The finding will lead to a motion to censure Cheng, which, if passed, would remove him from his seat.
Committee chairman Priscilla Leung Mei-fun dismissed claims that the investigation might not have been fair, having been conducted only by pro-government lawmakers.
“We welcome all Legco members to join and we also invite the opposition camp lawmakers to express views [in hearings], but they chose not to do so,” she said.
Any Legco member is free to nominate a colleague to sit on censure committees, but pan-democrats chose to boycott the process in this instance.
Leung added: “We hope to be able to set a standard that can meet the public expectation that legislators should be serious about our job. Legislators should not act in a childish manner, and it is wrong to insult our country in the chamber during a meeting.”
She would not comment on how members would vote during the censure motion, which she estimated could be tabled at Legco as early as May 9. She said: “Whether the censure motion can get passed or not is not the committee’s major concern. How members will vote is their own decision. But we are of the view that the public will not support a lawmaker who would insult his own country.”

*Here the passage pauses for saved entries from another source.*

Simulation summary

Within PBEsol, SrPbHfTiO6 [Pmmm, No. 47] is found to have a cell volume per atom of 13 Å³/atom. Within PBEsol, the NiCuAl (11-20) surface [P3m1, No. 156] (4.0 Å film) is found to have a mean nearest-neighbor separation of 2.404 Å, a film thickness t from the outermost nuclear positions of 2.934 Å and a smallest interatomic separation of 2.332 Å. Within PBE+D3(BJ), Ta incorporated on the Nb sublattice (TaNb) (site 1 of 2) in Nb2WMoS8 [P3m1, No. 156] (16.7% Ta) is found to have a unit cell dimension a of 3.225 Å, an avg. dopant–NN distance (6 neighbors) of 2.448 Å and a ΔV/V (per-atom volumes) of 0.103 %. Within PBE, NaLi2N3O6 [Imm2, No. 44] is found to have a static ε_r of 18.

Calculated properties

(111) L12 Rh3Ta surface (space group Pm-3m), 8.9 Å film
functional: DFT-HSE06
calculated band gap: 0.00 eV

Y3CuAl5, (10-10) film, about 12 Å thick (on the ordered crystal's own axes)
functional: rVV10
calculated band gap: 0.00 eV

Rb2PdO2 (space group Immm), (010) surface, 9.2 Å film
functional: GW (G₀W₀@r2SCAN)
calculated band gap: 1.39 eV

Pb8Se3S3Te2 (space group F222)
functional: DFT-HSE06
remark: doubtful: the cell's symmetry or starting geometry may have kept it from a lower structure
calculated band gap: 0.62 eV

First-principles data

[PBEsol] Ti2CrRh (P4/mmm): DOS near E_F (about ±0.2 eV) = 0.777 states/eV per atom, avg. Fermi velocity v_F = 3.118 10⁵ m/s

Simulation summary

Calculations on Li12PtMo5O24 (space group P1) with DFT-HSE06 yield a volume of 13.3 Å³ per atom. With DFT-r2SCAN, we obtain for MnGe2O6 (space group Pbcn) a volume of 9.1 Å³ per atom. With HSEsol, we obtain for Cu2SiSe3 (space group Cc) a volume of 20.3 Å³ per atom. Calculations on Mo7Se8 (space group P31) with DFT-r2SCAN yield a volume of 21.1 Å³ per atom. Calculations on LiSbTeO6 (space group P-31c) with DFT-r2SCAN yield a volume of 12.2 Å³ per atom. With DFT-r2SCAN, we obtain for Th3InN (space group Pm-3m) a volume of 25.1 Å³ per atom. With DFT-r2SCAN, we obtain for NaSrGaO3 (space group Cc) a volume of 15.5 Å³ per atom. With vdW-DF-cx, we obtain for GeSb4Se7 (space group P-3m1) a volume of 25.7 Å³ per atom. With r²SCAN+U+rVV10, we obtain for copper(II) hydrogen sulfate (space group P21/c) a volume of 10.9 Å³ per atom. As measured, ScAlO3 (Pnma) has a volume of 9.30 Å³/atom (283 K, diffraction). Calculations on ScAlO3 (space group Pnma) with DFT-r2SCAN yield a volume of 10.3 Å³ per atom. With DFT-r2SCAN, we obtain for NaSc6N2 (space group P3) a volume of 20.5 Å³ per atom. With DFT-r2SCAN, we obtain for SrPdSnSe2S2 (space group P4/nbm) a volume of 26.7 Å³ per atom.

CaCoRuC2 [I-4m2, No. 119]
functional: r2SCAN meta-GGA
interband ε2 (3 eV): 13
interband ε2 (5 eV): 10

Ba3Ag9Al2 [Immm, No. 71]
functional: r2SCAN meta-GGA
interband ε2 (0.5 eV): 66
interband ε2 (0.75 eV): 47
interband ε2 (1 eV): 34
interband ε2 (1.25 eV): 23
interband ε2 (1.5 eV): 18
interband ε2 (2 eV): 11

RbCH4 [Pnma, No. 62]
functional: r2SCAN+rVV10
interband ε2 (0.5 eV): 0.01
interband ε2 (0.75 eV): 2.8
interband ε2 (1 eV): 11
interband ε2 (1.25 eV): 2.8
interband ε2 (1.5 eV): 1.2
interband ε2 (2 eV): 0.19

RuIr2 [I4/mmm, No. 139]
functional: r2SCAN meta-GGA
interband ε2 (0.5 eV): 161
interband ε2 (0.75 eV): 68
interband ε2 (1 eV): 53
interband ε2 (1.25 eV): 45
interband ε2 (1.5 eV): 44
interband ε2 (2 eV): 39

Ca2Ir4Ga3Ge [P-4m2]
functional: r2SCAN meta-GGA
interband ε2 (0.5 eV): 68
interband ε2 (0.75 eV): 37
interband ε2 (1 eV): 26
interband ε2 (1.25 eV): 25
interband ε2 (1.5 eV): 29
interband ε2 (2 eV): 24

CeNi2Si2 [I4/mmm]
functional: r2SCAN meta-GGA
interband ε2 (3 eV): 11
interband ε2 (5 eV): 8.5

La4RhPt3 [Pmm2, No. 25]
functional: r2SCAN meta-GGA
interband ε2 (0.5 eV): 38
interband ε2 (0.75 eV): 22
interband ε2 (1 eV): 13
interband ε2 (1.25 eV): 15
interband ε2 (1.5 eV): 13
interband ε2 (2 eV): 19

SrY2Mg3 [P4/mmm]
functional: r2SCAN meta-GGA
interband ε2 (3 eV): 9.1
interband ε2 (5 eV): 4.4

PdAu3Ga3 [C2/m]
functional: r2SCAN meta-GGA
interband ε2 (3 eV): 10
interband ε2 (5 eV): 5.9

HfNiRhIr [Pmmm, No. 47]
functional: r2SCAN meta-GGA
interband ε2 (0.5 eV): 35
interband ε2 (0.75 eV): 45
interband ε2 (1 eV): 40
interband ε2 (1.25 eV): 33
interband ε2 (1.5 eV): 24
interband ε2 (2 eV): 17

CaLaPdPt [Amm2, No. 38]
functional: r2SCAN meta-GGA
interband ε2 (0.5 eV): 40
interband ε2 (0.75 eV): 21
interband ε2 (1 eV): 12
interband ε2 (1.25 eV): 17
interband ε2 (1.5 eV): 19
interband ε2 (2 eV): 13

BaSrZn2Si2 [P-3m1, No. 164]
functional: r2SCAN meta-GGA
interband ε2 (3 eV): 10
interband ε2 (5 eV): 7.2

On October 19, 2016, lawmakers from the pro-establishment Democratic Alliance for the Betterment and Progress of Hong Kong put the miniature flags on their desks in the chamber, to protest against several pro-independence members’ bids to retake their oaths, which had previously been ruled invalid. Cheng upended the flags after pro-government members left the chamber to prevent the retaking.
Cheng had argued his intention was just to poke fun at the pro-establishment camp for their “cheap display of patriotism”.

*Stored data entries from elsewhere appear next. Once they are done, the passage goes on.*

At the PET-OMAD-S+D3(BJ) (machine-learned potential) level, Au2GaAlO4 (P-6m2) shows an arithmetic mean of the Voigt and Reuss shear moduli of 72.02 GPa, a Hill-averaged Young's modulus of 191.3 GPa, a c11 of 290.4 GPa, a c12 of 101.2 GPa, a c13 of 110.7 GPa and a c33 of 488.1 GPa. According to RPA@r2SCAN, TaPt2S2Se4 (P3m1) has an E_f of -0.59 eV/atom. At the HSE06 level, Cd2SSe (Cm) shows a mean separation ⟨d⟩ between cadmium and its 4 closest neighbors of 2.606 angstrom. According to r²SCAN, Be4Se3O (P-43m) has a conduction-band effective mass of 0.39 m₀. At the rSCAN level, CsRbSiH6 (F-43m) shows a m_h* (harmonic average over directions) of 1.831 m₀. According to PBEsol, kotulskite (PdTe) (-2.4% biaxial strain in the (10-10) plane) has a cell volume per atom of 20.7 Å³ per atom. In experiments on unstrained PdTe (P63/mmc), the volume is 21.17 Å³/atom (diffraction). At the r²SCAN level, Ba2V3O9 (P21) (+0.75% uniaxial strain along [001]) shows a cell volume per atom of 15.0 Å³ per atom. When unstrained Ba2V3O9 (P21) is measured, the volume is 14.70 Å³/atom (diffraction). At the HSE12 level, rock-salt PbSe (Fm-3m) (-1.2% biaxial strain in the (110) plane) shows a computed E_g (direct) of 0.856 eV, an energy relative to the unstrained structure of 2.674 meV/atom and an average in-plane stress (σ_xx + σ_yy)/2 (tensile > 0) of -1.242 GPa. In experiments on unstrained PbSe (rocksalt, Fm-3m), the smallest direct gap is 0.29 eV (300 K, direct). According to PBEsol, NiCu3In2 (P-3m1) (+2.4% biaxial strain in the (10-10) plane, other dimensions held) has an electronic density of states near the Fermi level (within about 0.2 eV) of 0.313 states/eV per atom, an energy relative to the unstrained structure of 13.74 meV/atom and an average in-plane stress (σ_xx + σ_yy)/2 (tensile > 0) of 6.152 GPa. According to rVV10, In2S2BrI (Pmm2) has an incompressibility of 25 GPa. According to HSE06, YSH (P63/mmc) has a computed energy band gap of 2.90 eV. According to r2SCAN+D3(BJ)-ATM, CaZnCl4 (I41/a) (remark: doubtful) has a m_h* (harmonic average over directions) of 1.653 m₀. According to HSE06, TaZr2Mn (Immm) (on the lattice of TaNb2Mn) (remark: without LO-TO splitting) has a highest Γ-point phonon frequency of 311 1/cm. At the HSE06 level, CsCuC2 (P42/mmc) shows a computed E_g (direct) of 2.963 eV. At the PET-OMat-S+D3(BJ) (machine-learned potential) level, Al2SbAs (P-4m2) shows an AlAs–AlSb mixing energy (F-43m endmembers as reference) of 29.21 meV/atom. According to TASK, Na2LiSb (F-43m) has a m_h* (harmonic average over directions) of 0.417 m₀. According to LDA, Ti3RuCN (Imm2) (remark: doubtful: it includes the strain energy of another functional's geometry) has an E_f of -0.88 eV/atom. At the PBEsol level, Zr2Co3Al (R-3m) shows a minimum optical phonon frequency ω_min at the Γ point (imaginary modes negative) of 88.56 1/cm. At the HSEsol level, Bi2Te3-type In2Te3 shows a computed energy band gap of 0.00 eV. Experiment gives In2Te3 (α, F-43m) a band gap of 1.1 eV (298 K). According to LDA, Ta2Zr2GeSi (P4mm) has an electronic density of states near the Fermi level (within about 0.2 eV) of 0.670 states/eV per atom. According to r²SCAN, ScTiZn (P4/nmm) has a resistivity ρ at 300 K of 54.2 μΩ cm. According to HSE06, LiAgIn2S4 (I-4) has a computed E_g (direct) of 2.373 eV. At the HSE06 level, In2Ga2AsSbP2 (Pm) (at 1 GPa) shows a cell parameter a of 6.784 angstrom, a b-axis lattice constant of 4.149 angstrom, a c of 7.182 angstrom, a calculated density of 5.156 g/cm3, an average nearest-neighbor distance of 2.454 angstrom and a smallest first-neighbour distance of gallium of 2.344 angstrom. According to DD-PBE0, TeS2 (R-3m) has a computed energy band gap of 0.65 eV.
Crystal	Symmetry	Theory	Result
CsF4	#122	r²SCAN	cell volume per atom 20.2 Å^3/atom
Cl12Mn3Rb2	#69	PBE	magnetic moment 0.65 Bohr magnetons per atom
TaPtIn	F-43m	r²SCAN	heat of formation -0.51 eV per atom
Cu2Mg5Nd	#63	r²SCAN	cell volume per atom 21.2 Å^3/atom
Al4O9Sc2	#165	r²SCAN	cell volume per atom 9.6 Å^3/atom
NaCl-type NpP	-	r2SCAN+rVV10	heat of formation -1.41 eV per atom
YTiGe	P4/nmm	r²SCAN	theoretical density 5.50 g/cc; ΔE vs. competing phases -51 meV per atom; cohesive energy 5.04 eV per atom; DOS at the Fermi level 0.37 per eV per atom
AlNaS2	#166	r²SCAN	cell volume per atom 17.9 Å^3/atom
O4Tl2W	#43	PBE	cell volume per atom 22.6 Å^3/atom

The legislator, who declined to testify at committee hearings, on Wednesday criticised the investigation as “political persecution”. He said: “My act was to express discontent with the pro-establishment camp’s walkout that day. The pro-establishment members leaving the flags behind unattended was not a patriotic move either.”
He also said he was not too worried and did not expect a censure motion to come any time soon, given legislators had to deal with the controversial bill for border control arrangements at the high-speed rail line to mainland China.
The investigation committee said its conclusion had taken into account the court ruling from September 2017, when Cheng was found guilty of desecrating the national and Hong Kong flags and fined HK$5,000.
In December 2016, pro-government legislator Paul Tse Wai-chun offered a motion to censure Cheng for his antics.
Cheng was also set to lose his job as a lecturer at Polytechnic University in disciplinary action over his desecration conviction. The legislator, who completed a bachelor’s degree at PolyU before a doctorate at Peking University, is part-time at PolyU, teaching classes on contemporary Chinese society and popular culture.
He became the first member of his party, Civic Passion, to enter Legco during the 2016 elections.